Not that he's been able to share in all the celebrations.
"I wasn't invited to the Oscars or the Baftas. I'm very much a background player when it comes to the awards. There are only so many people you can fit round a table anyway," he says.
Then adds with a wry smile: "They don't have an Oscar for best health and safety adviser."
In fact, David had to pay to see the finished film at the cinema.
"I did, yes. I could have contacted the production crew and been sent a DVD but I wasn't bothered about that.
"Besides it all seems such a long time ago now. I've done so many other projects since then."
He started out as a professional footballer in Scotland playing for Falkirk but at 21 his career was prematurely cut short with a knee injury.
"They put all the young lads through apprenticeships back then. Because they knew there was at least a 90 per cent failure rate. I learned electronics.
"After my injury I moved to London and worked at an electronics factory. From there I went into training and did a job at Pinewood studios, then London Weekend Television.
"They asked me to set up a health and safety unit. This was the early seventies and I had no experience in that area but the Health and Safety At Work Act (1974) had just come in to play so employers were having to become proactive in that area.
"I had some training and set up the unit for LWT."
He would work on shows such as Gladiators, London's Burning, You Bet and with Michael Barrymore.
In the early nineties David went freelance and advised on everything from Bond films to I'm A Celebrity... Get Me Out Of Here.
"The jungle clearing is very close to the hotel," he laughs.
"But it is jungle. The celebrities are taken out of the comfort zone."
He adds: "It's been an interesting career. You're involved with lions, you're up a tree, down a mine or up a mountain in a blizzard. And you'll get some bizarre phone calls: 'Is it all right to eat a rice rat raw?'"
While on holiday in Sicily he was asked to fly over to South America to look at a snake that had halted filming on a series out there.
"I spent most of the afternoon on the phone, much to the annoyance of my wife."
She comes in the room at that point keen to usher me away. They've their grandson staying over and she clearly wants David to spend less time talking work.
"Retiring will be hard," he admits, as I get up to leave.
He's trying to slow down and now mostly works from home.
But he's still busy.
His latest project is a movie about the school days of John Lennon in Liverpool called Nowhere Man which was due to begin filming today.
He's also doing a series for ITV called Britain's Biggest Loser – like a weight-loss Big Brother.

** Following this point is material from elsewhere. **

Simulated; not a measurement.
{"fragment": "CCN", "formula": "C2N", "face": "CsCl-type RuSi(110)", "about": "Part of a survey of atoms and small clusters of C, B, Si and P, some with N or O, which a precursor or co-reactant might leave in the thermal atomic layer deposition of RuSi on itself. The slab was cut from the crystal at rev-vdW-DF2's lattice (a = 2.931 Å), and is 6.3 Å thick, with its lowest 50% of atoms held and Ru and Si outermost. In rev-vdW-DF2 it had the lowest surface energy of 8 endings of 5 low-index faces that aren't polar, each in its smallest cell, at chemical potentials midway between those of the film's equilibria with its two neighbouring solids. In rev-vdW-DF2's tests of this slab with Cl, CO and an adatom, a finer k-mesh than the energies' moved an energy of adsorption by up to 0.03 eV (1.5%), a wider cell (where the site was the same) by 0.02 eV (1.1%), and more held layers by 0.04 eV (2.2%), where the percentages are of those energies' mean size. The film is taken to be this form of the crystal, though it may grow in another, or be amorphous.", "method": "Plane-wave PAW DFT. rev-vdW-DF2 made the structures and vibrations, from starts that learned potentials proposed, and r²SCAN+rVV10, optB88-vdW and RPBE are single points on those structures. optB88-vdW is close kin to rev-vdW-DF2, so their agreement shows little, and RPBE has no dispersion, so it binds large fragments too weakly. A star marks what is adsorbed. Each fragment is alone in its cell on a clean face, where a film that grows is crowded and rough. Energies are electronic, with no zero-point energy unless they say so. The slab is Ru32Si32, with its lowest 32 atoms held, in a cell of 0.97 nm² by 22.5 Å, with a dipole correction. Its k-mesh is 2×2 shifted for structures and 3×3 for energies, which are extrapolated from a Gaussian smearing of 0.2 eV. Each energy had a search for lower electronic states. rev-vdW-DF2's also tested for a magnet, and the other methods have spin only where it found one. Free molecules and solids were relaxed in rev-vdW-DF2 too, in cells and meshes of their own, and each method has one cutoff for them and the slab. Atoms count as bonded within 1.22 times the sum of their covalent radii plus 0.1 Å, and hollows of different stacking aren't told apart.", "search": "The learned potential PET-MAD relaxed 112 starts, which were made by docking it at random sites. It then tried 64 changes to the lowest. Another learned potential relaxed 144 more starts. DFT relaxed 3 of the proposed structures.", "known_errors": ["Against 9 binding energies of H, O and small molecules on Ru, Rh and Ir, derived from measurements, the mean absolute error was 0.33 eV (29% of the mean size) in rev-vdW-DF2, 0.49 (43%) in r²SCAN+rVV10, 0.33 (29%) in optB88-vdW and 0.29 (25%) in RPBE. In rev-vdW-DF2, all of them were too strong. RPBE's error is mostly that of NH₃ and two alkanes, which it binds too weakly or not at all. In rev-vdW-DF2, 7 differences between them of over 0.2 eV (0.61 on average) were 25% off, and 100% had the right sign. So rev-vdW-DF2 missed our pass mark (0.2 eV and 25%, with differences under 50% off and 85% right in sign). Trends between faces are barely tested. No measured case had a halogen, a precursor or a large ligand, or was on Mo or a compound.", "No measured case had B, Si, P, a bare cluster or a C–C scission, and the error in an energy of formation grows with each atom.", "A random 75 early fragments were searched again, about three times as hard and from another seed. In rev-vdW-DF2 that found a state over 0.1 eV lower (3% of a mean formation energy) in 6 of them, by at most 0.8 eV. The larger ones among them had had about 50 to 65 starts on PET-MAD, where later ones have 112."], "formation_energy_eV": {"reaction": "2 CH4(g) + NH3(g) → CCN* + 5.5 H2(g)", "rev-vdW-DF2": 4.54, "r²SCAN+rVV10": 5.1, "optB88-vdW": 4.42, "RPBE": 5.22, "range": "0.80 eV, 17% of their mean size (0.68 eV without RPBE)", "signs": "agree"}, "in_rev-vdW-DF2": {"bonded": "C to 2 Ru and 1 Si", "bonds_to_the_slab_Å": {"C1–Si(s)": [1.83], "C1–Ru(s)": [2.1, 2.1]}, "own_bonds_Å": {"C1–C2": 1.39, "C2–N3": 1.17}, "bader_charge_e": -1.2, "bader_charges_e": {"C1": -0.95, "C2": 0.82, "N3": -1.07}, "work_function_eV": {"clean": 5.14, "with_it": 6.16}, "d_band_centre_of_the_bonded_atoms_when_clean_eV": -1.33, "largest_move_of_a_slab_atom_Å": 0.31, "wavenumbers_cm-1": "56 66 302 337 402 500 635 1132 2137", "poses_and_their_eV_above_it_on_the_structures_mesh": [["C to 2 Ru and 1 Si", 0.0], ["C to 2 Ru and 2 Si", 0.31]], "structure_Å": "C1 0.00 0.00 1.06; C2 0.15 -0.10 2.44; N3 0.30 -0.21 3.60; Si(s) -1.24 0.88 0.04; Ru(s) -0.04 -1.75 -0.11; Ru(s) 1.64 0.62 -0.11"}, "run_times": ["a search for a fragment's poses with the learned potential PET-MAD (67 atoms): 344 s on 16 vCPUs (AMD EPYC).", "relaxations with a learned potential, and not DFT (67 atoms): 18 s on one shared H100.", "rev-vdW-DF2 relaxation of a slab, 4 runs (64 to 67 atoms): 22 to 70 s each on 16 vCPUs (AMD EPYC, Intel Xeon).", "rev-vdW-DF2 single point on a slab, with a search for lower electronic states, 3 runs (64 to 67 atoms): 13 to 446 s each on 16 vCPUs (AMD EPYC, Intel Xeon).", "r²SCAN+rVV10 single point on a slab, with a search for lower electronic states, 2 runs (64 to 67 atoms): 57 to 101 s each on 16 vCPUs (AMD EPYC).", "optB88-vdW single point on a slab, with a search for lower electronic states, 2 runs (64 to 67 atoms): 25 to 55 s each on 16 vCPUs (AMD EPYC, Intel Xeon).", "RPBE single point on a slab, with a search for lower electronic states, 2 runs (64 to 67 atoms): 15 to 25 s each on 16 vCPUs (AMD EPYC).", "rev-vdW-DF2 force constants of an adsorbate by finite differences in the DFT code (67 atoms): 268 s on 16 vCPUs (Intel Xeon)."]}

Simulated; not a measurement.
{"formula": "Sr2CaAs2", "space_group": "Ibam", "property": "Seebeck coefficient against doping and temperature", "of": {"carriers": "holes"}, "method": {"name": "Boltzmann equation at a constant relaxation time, on HSE06's bands with spin–orbit coupling, as our own script fitted them to its levels and r²SCAN's", "program": "The DFT code and BoltzTraP2 26.3.1", "known_error": "In our only tests with gaps over 1 eV in r²SCAN, on three oxides and TiCoSb, whose gaps reach 2.2 eV, it fell short of all 14 measured coefficients, typically by a third."}, "notes": ["BoltzTraP2 interpolated the bands from 245 k-points that symmetry leaves distinct, and misses further points near the edges by about 1 meV.", "Each mass is that of one parabolic band with as many holes and the same conductivity or Seebeck coefficient.", "The values without an axis are for grains of all orientations side by side.", "While one sign of carrier conducts, the coefficient depends on how the relaxation time changes with energy, and not on its length. The second set of values has scattering in proportion to the density of states, which in doped crystals missed measurements by more, nearly always falling short, and sometimes had the wrong sign.", "Doping only moves the Fermi level in the static crystal's bands, which is crude at 10²¹ per cm³. Phonon drag and polarons are left out, and whether the crystal can be so doped or so heated isn't calculated.", "The remaining notes are on the crystal's structure and ground state.", "The gap in r²SCAN+rVV10 is typically 20 to 30% too narrow, by our tests."], "caution": "Some of these results are doubtful; see the notes after them.", "structure": {"cell": {"a": 7.843, "b": 12.168, "c": 6.66}, "sites": [["Sr", "8j", 0.1412, 0.3538, 0], ["Ca", "4a", 0, 0, 0.25], ["As", "8j", 0.2485, 0.1109, 0]], "relaxed_in": "r²SCAN+rVV10", "starting_structure": "a calculated one from the Alexandria database"}, "values": {"net_doping_per_cm3": [1e+18, 1e+19, 1e+20, 1e+21], "seebeck_coefficient_microvolt_per_K": {"300 K": [480, 286, 122, 59], "600 K": [599, 402, 221, 96], "900 K": [673, 475, 284, 122]}, "seebeck_coefficient_with_scattering_by_density_of_states_microvolt_per_K": {"300 K": [417, 224, 64, 11], "600 K": [514, 317, 134, 25], "900 K": [579, 381, 191, 45]}, "seebeck_coefficient_by_axis_microvolt_per_K": {"a": {"300 K": [503, 309, 142, 51], "600 K": [618, 421, 234, 95], "900 K": [685, 487, 294, 130]}, "b": {"300 K": [479, 284, 119, 53], "600 K": [592, 396, 214, 85], "900 K": [662, 464, 273, 109]}, "c": {"300 K": [481, 287, 124, 67], "600 K": [606, 410, 229, 109], "900 K": [685, 487, 297, 135]}}, "conductivity_over_relaxation_time_1e18_per_ohm_m_s": {"300 K": [0.047, 0.46, 4.0, 29], "600 K": [0.037, 0.37, 3.5, 27], "900 K": [0.031, 0.31, 3.0, 24]}, "conductivity_over_relaxation_time_by_axis_1e18_per_ohm_m_s": {"a": {"300 K": [0.0049, 0.049, 0.5, 4.1], "600 K": [0.0047, 0.047, 0.46, 3.8], "900 K": [0.0042, 0.042, 0.41, 3.4]}, "b": {"300 K": [0.079, 0.78, 6.7, 45], "600 K": [0.062, 0.61, 5.7, 41], "900 K": [0.049, 0.49, 4.6, 34]}, "c": {"300 K": [0.056, 0.55, 4.8, 38], "600 K": [0.046, 0.46, 4.3, 37], "900 K": [0.04, 0.39, 3.8, 33]}}, "undoped_seebeck_coefficient_microvolt_per_K": {"900 K": -431}, "undoped_seebeck_coefficient_with_scattering_by_density_of_states_microvolt_per_K": {"900 K": -875}, "undoped_seebeck_coefficient_by_axis_microvolt_per_K": {"a": {"900 K": -961}, "b": {"900 K": -11}, "c": {"900 K": -346}}, "undoped_conductivity_over_relaxation_time_1e18_per_ohm_m_s": {"900 K": 0.00021}, "undoped_conductivity_over_relaxation_time_by_axis_1e18_per_ohm_m_s": {"a": {"900 K": 0.00019}, "b": {"900 K": 0.0002}, "c": {"900 K": 0.00024}}, "undoped_carriers_of_each_sign_per_cm3": {"900 K": 1800000000000000.0}, "fermi_level_below_the_valence_band_top_eV": {"300 K": [-0.08, -0.02, 0.07, 0.25], "600 K": [-0.23, -0.11, 0.03, 0.23], "900 K": [-0.41, -0.23, -0.04, 0.2]}, "conductivity_mass_in_electron_masses": {"300 K": [0.6, 0.61, 0.71, 0.96], "600 K": [0.75, 0.76, 0.81, 1.0], "900 K": [0.91, 0.92, 0.95, 1.2]}, "seebeck_mass_in_electron_masses": {"300 K": [0.9, 0.91, 0.99, 2.0], "600 K": [1.1, 1.1, 1.2, 1.7], "900 K": [1.3, 1.3, 1.4, 1.5]}, "highest_power_factor_over_relaxation_time_1e10_W_per_m_K2_s": {"300 K": 10, "600 K": 26, "900 K": 37}, "doping_at_that_power_factor_per_cm3": {"300 K": 1e+21, "600 K": 7e+20, "900 K": 6e+20}, "seebeck_coefficient_at_that_power_factor_microvolt_per_K": {"300 K": 59, "600 K": 111, "900 K": 152}, "with_a_coefficient_of_at_least_100_microvolt_per_K": {"highest_power_factor_over_relaxation_time_1e10_W_per_m_K2_s": {"300 K": 6.0}, "doping_at_that_power_factor_per_cm3": {"300 K": 2e+20}, "seebeck_coefficient_at_that_power_factor_microvolt_per_K": {"300 K": 100}}, "gap_of_these_bands_eV": 1.62}, "ground_state": {"method": "r²SCAN+rVV10", "program": "dft", "energy_above_hull_meV_per_atom": 56, "magnetic_order": "none"}, "notes_on_the_results": {"notes": ["The bands are r²SCAN's, corrected by a fit to HSE06's own levels at 48 k-points. Near the edges the fit misses a point that is left out of it by about 9 meV, on average.", "The bands have a gap of 1.62 eV, against a gap of 1.49 eV in r²SCAN with spin–orbit coupling.", "Within 0.3 eV of their top, the valence bands have maxima at the zone-boundary point k = (0, 1, 0) (one valley) and at the zone-boundary point k = (0, 1, 0) (one valley, 0.21 eV lower). Here k is in the reciprocal axes of the conventional cell. Valleys with a barrier of under 15 meV between them count as one.", "The undoped values hang on the gap, and the coefficient above all on the assumption that electrons and holes have the same relaxation time. At 900 K they hold only for a perfect crystal, since a real one's defects can outnumber so few carriers. At 900 K the coefficient can be tens of μV/K off, since the sums count no state over 18 kT from the Fermi level. At 300 and 600 K the gap is too wide for the sums to give them.", "The highest power factor is sought among the dopings of 10¹⁷ to 10²¹ per cm³ that give the coefficient the carriers' own sign, and leave the Fermi level within 0.5 eV of the gap. At 300 K it is still rising at one of those limits. At 300 K its coefficient is under 100 μV/K in size, so the carriers' own conduction of heat would leave a poor thermoelectric.", "The remaining notes are on the crystal's structure and ground state.", "Learned potentials relaxed some other structures of this formula and put them higher, and DFT didn't calculate them, so one may still be lower."]}, "run_times": {"this_property": ["r²SCAN single point, 2 runs (10 atoms): 11 s (32 k-points) and 16 s (135 k-points) on 4 vCPUs (AMD EPYC).", "r²SCAN single point with band energies, 2 runs (10 atoms, 32 k-points): 15 s (bands at 14 k-points) and 26 s (bands at 58 k-points) on 4 vCPUs (AMD EPYC).", "r²SCAN+SOC single point with band energies, 5 runs (10 atoms, 32 k-points): from 10 s (bands at 6 k-points) to 46 s (bands at 117 k-points) on 16 vCPUs (AMD EPYC), summing to 2.4 min.", "Gaussian-process model of a hybrid's correction to the bands, 4 runs: 2 s each on 4 vCPUs (Intel Xeon), summing to 8 s.", "HSE06+SOC single point with band energies, 3 runs (10 atoms, 16 k-points, light settings): from 98 s (bands at 12 k-points) to 2.2 min (bands at 18 k-points) on 16 vCPUs (AMD EPYC), summing to 5.6 min.", "BoltzTraP2, band interpolation and Boltzmann transport (10 atoms, 13 bands, 245 irreducible k-points): 10 s on 4 vCPUs (Intel Xeon).", "BoltzTraP2, band interpolation and search for valleys (10 atoms, 13 bands, 245 irreducible k-points): 6 s on 4 vCPUs (Intel Xeon).", "Together these used 2.2 vCPU-hours."]}}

And last week he was in Wales working with Richard Hammond on his TV show Engineering Connections.
Hammond knows more than most the importance of health and safety, having nearly died in a crash while filming a drag race for Top Gear.
"It happened because of a tyre failure," says David, who is keen to point out that it wasn't on his watch.
"It was fit to be used at that speed but not again and again. After he had his accident I was employed by the BBC to look at their health and safety policies and procedures to ensure they were up to scratch."
Planning his retirement he'd applied for a job at a Nottingham college as a part-time health-and-safety tutor.
"They said 'sorry but we don't think you have the right experience'," he laughs.
"So I'll probably just play bowls."
Since moving to West Bridgford three years ago, David has been involved with the local operatic society.
"It's more of an adrenalin rush and more stressful than working on an Oscar-winning film. It really is.
"Especially now they know what I do for a living, they're getting more ambitious. They want to fire muskets in the Pirates Of Penzance and for a magic show they want to do some pyrotechnics, thinking 'oh we can do that, we have David'."